Just as the first thing an obese person needs to reduce is his or her fat intake, the operative word being “reduce”, we as a nation need to reduce our pesticide intake. Now, if in front of you was a thaali of food, all of it containing a certain amount of pesticide but also, obviously, containing crucial nutrients, and next to that thaali was a bottle of chilled, dark, fizzy-drink, what would you abandon first? Simple answer? The problem is, it’s not a choice an American, British or European person has to make. The first-worlder may choose to do away with the Cola because the sugar rots the teeth and makes their kids hyper, but they don’t need to chuck the bottle of carbonated crap because of pesticide content. Why? Because the Coksi and Pepca in their countries don’t have any pesticide in them at all.

It’s not about damaging the business environment and a possible reduction of FDI into shiny new India; the question the Cola Nostra don’t want us to ask is: “Why the hell can’t you bastards, you who are some of the biggest brands in the world, backed by billions of dollars, clean up your Indian product totally and completely?”

A couple of days ago, a newspaper reported a comment by Pervez Musharraf when asked about the rumours of a coup in Pakistan: “These reports are absolute nonsense, thank God we are not a banana republic.” Well, once you finish guffawing at that, you might want to pause and ponder — Pakistan may be what it is, but what is India?

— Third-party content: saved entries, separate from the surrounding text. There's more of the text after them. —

Relaxed structures from a DFT study of these cases:
- the reaction O-H* + Hf(NMe2)4 → O-Hf(NMe2)3* + HNMe2 (Hf(NMe2)4 = tetrakis(dimethylamido)hafnium) at a full inhibitor layer of acetic acid (bound by AcOH + OH* → C2H3O2* + H2O; 6.7 per nm²), less one molecule per cell, on amorphous HfO2 with 6.7 OH per nm²
- the reaction [C2H3O2]* + Hf(NMe2)4 → NMe2* + [C2H3O2]Hf(NMe2)3* (Hf(NMe2)4 = tetrakis(dimethylamido)hafnium) at a full inhibitor layer of acetic acid (bound by AcOH + OH* → C2H3O2* + H2O; 6.7 per nm²), less one molecule per cell, on amorphous HfO2 with 6.7 OH per nm²
- tetrakis(dimethylamido)hafnium adsorbed on a full inhibitor layer of acetic acid (bound by AcOH + OH* → C2H3O2* + H2O; 6.7 per nm²), less one molecule per cell, on amorphous HfO2 with 6.7 OH per nm²
- tetrakis(dimethylamido)hafnium adsorbed on a full inhibitor layer of acetic acid (bound by AcOH + OH* → C2H3O2* + H2O; 6.7 per nm²) on amorphous HfO2 with 6.7 OH per nm²
- the reaction Hf(NMe2)4 → HfC8H24N4(H)* (in which the surface's O-H bond parts, with what it took from the surface in brackets; Hf(NMe2)4 = tetrakis(dimethylamido)hafnium) at a full inhibitor layer of acetic acid (bound by AcOH + OH* → C2H3O2* + H2O; 6.7 per nm²), less one molecule per cell, on amorphous HfO2 with 6.7 OH per nm²

They can include metastable forms and reference structures, such as a clean host or a free molecule. Learned potentials proposed many of the starting structures, and made any amorphous part.

A slab (C22H52Hf29N4O70), relaxed in r2SCAN+rVV10 with the first 49 atoms held:
177
Lattice="11.0452 0 0 -0.3012 10.8186 0 0 0 35" pbc="T T F"
H 3.936 6.808 6
O 4.147 7.473 6.655
H 0.503 1.544 7.021
H 2.618 3.776 7.005
O 1.034 0.885 7.479
O 1.971 3.436 7.627
H 6.892 8.544 7.691
O 1.544 9.102 7.869
O 9.528 8.735 8.066
Hf 3.057 7.979 8.209
H 4.377 10.627 8.22
O 2.018 6.307 8.3
O 4.565 9.685 8.311
O 6.901 8.257 8.61
Hf -0.088 9.996 8.559
O 10.165 4.413 8.75
Hf 2.333 1.742 8.914
O 4.261 1.958 8.916
Hf 1.026 4.792 8.981
H 6.879 6.044 8.958
O 9.872 0.572 9.287
O 6.962 5.309 9.578
O 7.571 2.533 9.751
Hf 8.725 8.243 9.782
O 1.72 0.124 9.932
Hf 5.617 9.168 10.042
O 1.548 3.061 10.13
Hf 8.717 4.309 10.109
O 3.958 7.954 10.117
Hf 5.618 2.347 10.356
O 9.403 6.454 10.389
O 10.53 9.066 10.431
O 5.564 0.263 10.567
Hf 8.797 1.012 10.78
O 7.66 9.826 10.836
O 0.983 5.385 10.872
O 5.046 4.194 10.951
O 6.887 7.56 10.973
O 9.74 2.813 11.216
Hf 6.206 5.764 11.69
O 1.466 8.172 11.661
Hf 0.733 10.249 11.7
Hf -0.152 6.857 11.828
Hf 0.517 3.438 11.92
O 7.726 4.499 11.956
O 4.279 2.079 12.061
O 6.846 1.814 12.203
Hf 3.387 7.977 12.179
O 5.192 9.052 12.168
O 9.983 0.188 12.221
O 1.005 1.499 12.322
O 4.173 6.111 12.334
O 10.298 5.017 12.567
O 2.8 10.156 12.555
Hf 5.208 0.304 12.659
Hf 4.003 3.998 12.667
O 9.391 8.085 12.791
Hf 7.387 8.68 12.787
O 2.122 3.894 13.307
O 6.754 6.825 13.473
O 6.689 10.462 13.514
Hf 7.347 3.119 13.69
O 5.589 4.106 13.739
O 0.405 9.895 13.688
Hf 10.757 1.074 13.947
O 0.409 6.826 13.907
O 8.794 1.725 14.226
O 3.004 8.074 14.235
O -0.063 3.121 14.253
O 4.332 0.334 14.536
Hf 10.205 5.09 14.539
Hf 2.201 10.07 14.63
O 8.252 4.632 14.766
Hf 10.105 8.592 14.851
O 7.935 8.764 14.872
O 1.612 1.204 15.017
Hf 7.953 0.132 15.214
O 6.498 1.814 15.25
Hf 1.814 3.292 15.29
O 9.647 10.573 15.288
O 3.231 5.314 15.445
Hf 7.364 6.594 15.41
Hf 1.836 6.837 15.379
O 9.413 6.723 15.452
O 0.74 5.024 15.808
O 0.981 8.659 15.769
O 5.61 7.92 16.05
O 3.823 2.843 16.056
Hf 4.917 1.183 16.252
O 5.865 10.11 16.284
O 6.191 5.305 16.382
O 3.031 10.356 16.668
C 5.599 8.933 16.753
Hf 4.452 4.693 16.858
O 9.668 8.734 17.081
O 8.236 0.672 17.328
O 1.113 2.725 17.271
H 8.933 4.319 17.283
O 7.866 7.43 17.471
O 1.985 7.014 17.565
H 0.749 0.106 17.72
C 2.839 0.065 17.752
C 8.786 8.253 17.811
H 10.357 6.005 17.889
O 6.216 1.328 18.035
H 1.099 9.339 18.036
C 7.43 1.033 18.224
O 4.001 6.283 18.161
C 5.269 8.88 18.219
O 3.51 0.975 18.268
C 1.638 3.26 18.292
H 7.606 3.776 18.305
O 2.566 4.102 18.251
C 8.648 4.08 18.311
H 4.184 8.888 18.323
C 1.236 10.395 18.27
C 2.861 6.767 18.425
O 5.296 3.83 18.644
H 5.646 7.956 18.647
H 9.292 3.274 18.66
H 5.651 9.759 18.732
H 8.209 5.976 18.754
C 10.204 5.779 18.946
H -0.128 5.009 19.231
N 8.828 5.271 19.182
C 8.768 8.71 19.249
H 1.14 10.615 19.332
H 7.881 9.322 19.398
H 10.394 6.663 19.547
H 9.654 9.299 19.475
C 7.928 1.098 19.644
H 0.098 2.451 19.567
C 1.123 2.811 19.637
H 8.976 0.816 19.707
C 5.458 3.656 19.867
C 2.573 7.077 19.861
H 8.703 7.867 19.938
H 1.755 1.984 19.964
H 7.785 2.105 20.028
H 1.652 7.644 19.972
H 4.16 2.016 20.165
H 7.325 0.437 20.27
H 3.413 7.612 20.302
H 1.205 3.607 20.375
H 2.489 6.123 20.387
O 6.504 4.061 20.463
H 3.511 3.569 20.634
C 4.41 2.952 20.665
H 7.016 8.387 21.204
H 5.276 8.126 21.319
Hf 7.942 5.284 21.423
H 0.555 6.177 21.467
H 4.721 2.793 21.694
H 10.723 4.656 21.699
C 6.237 7.947 21.826
H 6.907 2.33 22.013
N 9.567 6.381 22.049
N 6.467 6.538 22.043
H 10.412 8.324 22.031
C 10.835 5.68 22.074
H 4.426 6.061 22.344
C 9.71 7.703 22.612
H 8.751 8.219 22.643
N 8.158 3.811 22.837
C 5.4 5.966 22.847
H 6.207 8.502 22.776
C 7.476 2.533 22.915
H 5.578 4.905 23.035
H 8.193 1.71 23.06
H 0.185 5.603 23.098
H 10.101 7.66 23.64
H 6.784 2.501 23.772
H 5.319 6.469 23.822
C 8.893 4.014 24.077
H 9.337 5.006 24.114
H 9.69 3.266 24.204
H 8.221 3.914 24.943

A slab (C22H52Hf29N4O70), relaxed in r2SCAN+rVV10 with the first 49 atoms held:
177
Lattice="11.0452 0 0 -0.3012 10.8186 0 0 0 35" pbc="T T F"
H 3.936 6.808 6
O 4.147 7.473 6.655
H 0.503 1.544 7.021
H 2.618 3.776 7.005
O 1.034 0.885 7.479
O 1.971 3.436 7.627
H 6.892 8.544 7.691
O 1.544 9.102 7.869
O 9.528 8.735 8.066
Hf 3.057 7.979 8.209
H 4.377 10.627 8.22
O 2.018 6.307 8.3
O 4.565 9.685 8.311
O 6.901 8.257 8.61
Hf -0.088 9.996 8.559
O 10.165 4.413 8.75
Hf 2.333 1.742 8.914
O 4.261 1.958 8.916
Hf 1.026 4.792 8.981
H 6.879 6.044 8.958
O 9.872 0.572 9.287
O 6.962 5.309 9.578
O 7.571 2.533 9.751
Hf 8.725 8.243 9.782
O 1.72 0.124 9.932
Hf 5.617 9.168 10.042
O 1.548 3.061 10.13
Hf 8.717 4.309 10.109
O 3.958 7.954 10.117
Hf 5.618 2.347 10.356
O 9.403 6.454 10.389
O 10.53 9.066 10.431
O 5.564 0.263 10.567
Hf 8.797 1.012 10.78
O 7.66 9.826 10.836
O 0.983 5.385 10.872
O 5.046 4.194 10.951
O 6.887 7.56 10.973
O 9.74 2.813 11.216
Hf 6.206 5.764 11.69
O 1.466 8.172 11.661
Hf 0.733 10.249 11.7
Hf -0.152 6.857 11.828
Hf 0.517 3.438 11.92
O 7.726 4.499 11.956
O 4.279 2.079 12.061
O 6.846 1.814 12.203
Hf 3.387 7.977 12.179
O 5.192 9.052 12.168
O 9.988 0.191 12.22
O 1.009 1.503 12.327
O 4.171 6.112 12.335
O 10.298 5.017 12.566
O 2.798 10.154 12.554
Hf 5.21 0.305 12.657
Hf 4.002 3.998 12.663
O 9.393 8.086 12.793
Hf 7.388 8.678 12.787
O 2.123 3.903 13.315
O 6.753 6.825 13.47
O 6.692 10.463 13.507
Hf 7.345 3.119 13.688
O 5.589 4.114 13.728
O 0.404 9.896 13.69
O 0.409 6.824 13.909
Hf 10.761 1.076 13.951
O 8.798 1.728 14.222
O 2.997 8.073 14.24
O -0.061 3.123 14.26
O 4.323 0.338 14.527
Hf 10.202 5.092 14.538
Hf 2.197 10.067 14.63
O 8.249 4.632 14.769
Hf 10.097 8.592 14.86
O 7.934 8.767 14.87
O 1.61 1.211 15.028
Hf 7.955 0.135 15.205
O 6.493 1.816 15.228
Hf 1.814 3.302 15.297
O 9.648 10.574 15.295
Hf 7.358 6.583 15.409
Hf 1.829 6.838 15.388
O 3.216 5.304 15.487
O 9.409 6.724 15.451
O 0.728 5.026 15.816
O 0.97 8.657 15.778
O 5.604 7.934 16.026
O 3.832 2.851 16.079
Hf 4.916 1.187 16.239
O 5.87 10.125 16.262
O 6.173 5.298 16.365
C 5.592 8.947 16.727
O 3.027 10.358 16.661
Hf 4.447 4.694 16.897
O 9.619 8.726 17.114
O 8.229 0.695 17.314
O 1.173 2.763 17.304
H 9.003 4.306 17.264
O 7.839 7.38 17.463
O 1.967 7.011 17.576
H 0.754 0.109 17.716
C 2.843 0.06 17.752
C 8.735 8.22 17.827
H 10.441 5.965 17.884
O 6.212 1.373 18.011
H 1.096 9.342 18.038
C 7.423 1.064 18.206
O 3.996 6.316 18.169
C 5.249 8.904 18.186
O 3.527 0.958 18.275
C 1.713 3.25 18.339
H 7.704 3.73 18.302
C 8.744 4.044 18.294
O 2.658 4.077 18.325
H 4.165 8.882 18.277
C 1.237 10.397 18.269
C 2.854 6.794 18.434
H 9.405 3.239 18.613
H 5.647 7.995 18.62
O 5.413 3.968 18.719
H 5.603 9.796 18.696
H 8.269 5.916 18.787
C 10.276 5.776 18.948
N 8.919 5.221 19.181
H -0.028 5.054 19.286
C 8.662 8.663 19.268
H 1.139 10.619 19.33
H 7.835 9.368 19.355
H 10.411 6.693 19.515
C 7.914 1.121 19.627
H 0.191 2.371 19.589
H 9.582 9.16 19.571
H 8.961 0.834 19.696
C 1.199 2.773 19.673
C 5.572 3.723 19.928
C 2.584 7.159 19.861
H 8.433 7.838 19.945
H 1.863 1.973 20.006
H 7.774 2.127 20.012
H 1.57 7.526 19.993
H 4.292 2.042 20.088
H 7.304 0.461 20.248
H 3.3 7.92 20.182
H 5.854 6.656 20.329
H 1.24 3.569 20.413
H 2.757 6.279 20.482
O 6.593 4.152 20.565
C 4.563 2.917 20.678
H 3.662 3.529 20.766
H 5.921 8.23 21.138
C 5.893 7.141 21.309
Hf 8.21 5.171 21.462
H 0.893 5.625 21.512
H -0.094 7.925 21.541
H 4.922 2.649 21.669
H 4.947 6.914 21.825
H 7.187 2.271 22.036
N 9.948 6.125 22.052
N 7.03 6.693 22.08
H 9.295 8.115 22.136
H -0.073 4.293 22.178
C 0.121 5.366 22.251
C 10.207 7.532 22.254
C 7.76 2.441 22.943
N 8.397 3.745 22.928
H 8.499 1.629 23.037
H 0.557 5.555 23.245
H 10.612 7.724 23.261
H 7.107 8.382 23.349
C 7.05 7.284 23.4
H 7.072 2.345 23.797
H 7.913 6.93 23.966
H 6.141 7.032 23.967
C 9.048 3.962 24.209
H 9.502 4.95 24.253
H 9.834 3.213 24.396
H 8.325 3.878 25.034

A slab (C22H52Hf29N4O70), relaxed in r2SCAN+rVV10 with the first 49 atoms held:
177
Lattice="11.0452 0 0 -0.3012 10.8186 0 0 0 35" pbc="T T F"
H 3.936 6.808 6
O 4.147 7.473 6.655
H 0.503 1.544 7.021
H 2.618 3.776 7.005
O 1.034 0.885 7.479
O 1.971 3.436 7.627
H 6.892 8.544 7.691
O 1.544 9.102 7.869
O 9.528 8.735 8.066
Hf 3.057 7.979 8.209
H 4.377 10.627 8.22
O 2.018 6.307 8.3
O 4.565 9.685 8.311
O 6.901 8.257 8.61
Hf -0.088 9.996 8.559
O 10.165 4.413 8.75
Hf 2.333 1.742 8.914
O 4.261 1.958 8.916
Hf 1.026 4.792 8.981
H 6.879 6.044 8.958
O 9.872 0.572 9.287
O 6.962 5.309 9.578
O 7.571 2.533 9.751
Hf 8.725 8.243 9.782
O 1.72 0.124 9.932
Hf 5.617 9.168 10.042
O 1.548 3.061 10.13
Hf 8.717 4.309 10.109
O 3.958 7.954 10.117
Hf 5.618 2.347 10.356
O 9.403 6.454 10.389
O 10.53 9.066 10.431
O 5.564 0.263 10.567
Hf 8.797 1.012 10.78
O 7.66 9.826 10.836
O 0.983 5.385 10.872
O 5.046 4.194 10.951
O 6.887 7.56 10.973
O 9.74 2.813 11.216
Hf 6.206 5.764 11.69
O 1.466 8.172 11.661
Hf 0.733 10.249 11.7
Hf -0.152 6.857 11.828
Hf 0.517 3.438 11.92
O 7.726 4.499 11.956
O 4.279 2.079 12.061
O 6.846 1.814 12.203
Hf 3.387 7.977 12.179
O 5.192 9.052 12.168
O 9.989 0.19 12.211
O 1.014 1.501 12.324
O 4.18 6.099 12.353
O 10.27 5.014 12.541
O 2.8 10.131 12.573
Hf 5.232 0.318 12.718
Hf 3.992 3.983 12.655
O 9.403 8.103 12.785
Hf 7.407 8.696 12.762
O 2.131 3.932 13.333
O 6.766 6.828 13.436
O 6.741 10.452 13.51
Hf 7.362 3.068 13.67
O 0.39 9.903 13.691
O 5.564 4.111 13.787
O 0.418 6.789 13.889
Hf 10.749 1.069 13.951
O 8.786 1.718 14.215
O -0.078 3.122 14.194
O 3.004 8.015 14.25
O 4.236 0.415 14.534
Hf 10.137 5.064 14.51
Hf 2.192 10.086 14.64
O 8.163 4.626 14.82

We are a country where international Cola companies find it far cheaper to hire the most expensive movie stars to defend their interests than to clean up the bad chemicals in their plants. We are a country where these stars ask no questions of the companies they front on TV. We are a country where a star like Amir can, in effect, say “Look, my dear public, you love me, don’t you? Well, I am asking you to translate your love for me into trust for my paymasters at Coca-Cola.”

I mean, can you imagine Tom Cruise or Hugh Grant going on national TV after a huge controversy such as this, pulling out a bottle of suspect product from the assembly line and taking a swig? And asking the US or British public to “trust” the product, to let their children quaff it, on the basis of a set-up ad in which, in these days of digital colour-manipulation, the hero-dude could be drinking anything from cranberry juice to the best Pinot Noir wine? No, this can only happen in a media-republic that is even more Banana than the US, a country like India, which is one of the few large economies where the Pesti-Colas can still hope to expand their markets.

But, as General Purveys Bu-Sharbat could tell you, one of the joys of living in a vast kola-bagan, in a nation resting on a grid of banana stalks, is that you never know which way which monkey will jump. Let’s take the tune of SRK’s “Oye Oye Bubbly” song and dub in new words which doff hat at Heptachloride, one of the poisonous elements found in the Chemi-Colas: “Oye oye Hepta, Oye Hepta, be my Cholride, Hepta!”, and, as we hum this ditty, let’s catch the ricochet of a question: given that Amir Khan is backing Coke (pronounced “Cawk” in Gujarati), will Narendra Modi now ban all the company’s products from the “pure” state of Gujarat? And what about Shah Rukh, he of the equally suspect surname? Are his loyalties to Bharat Mata or to the purveyors of Peptic-Ulca? The ban won’t happen, of course, but it would have been an interesting test of the country’s moral ground-water.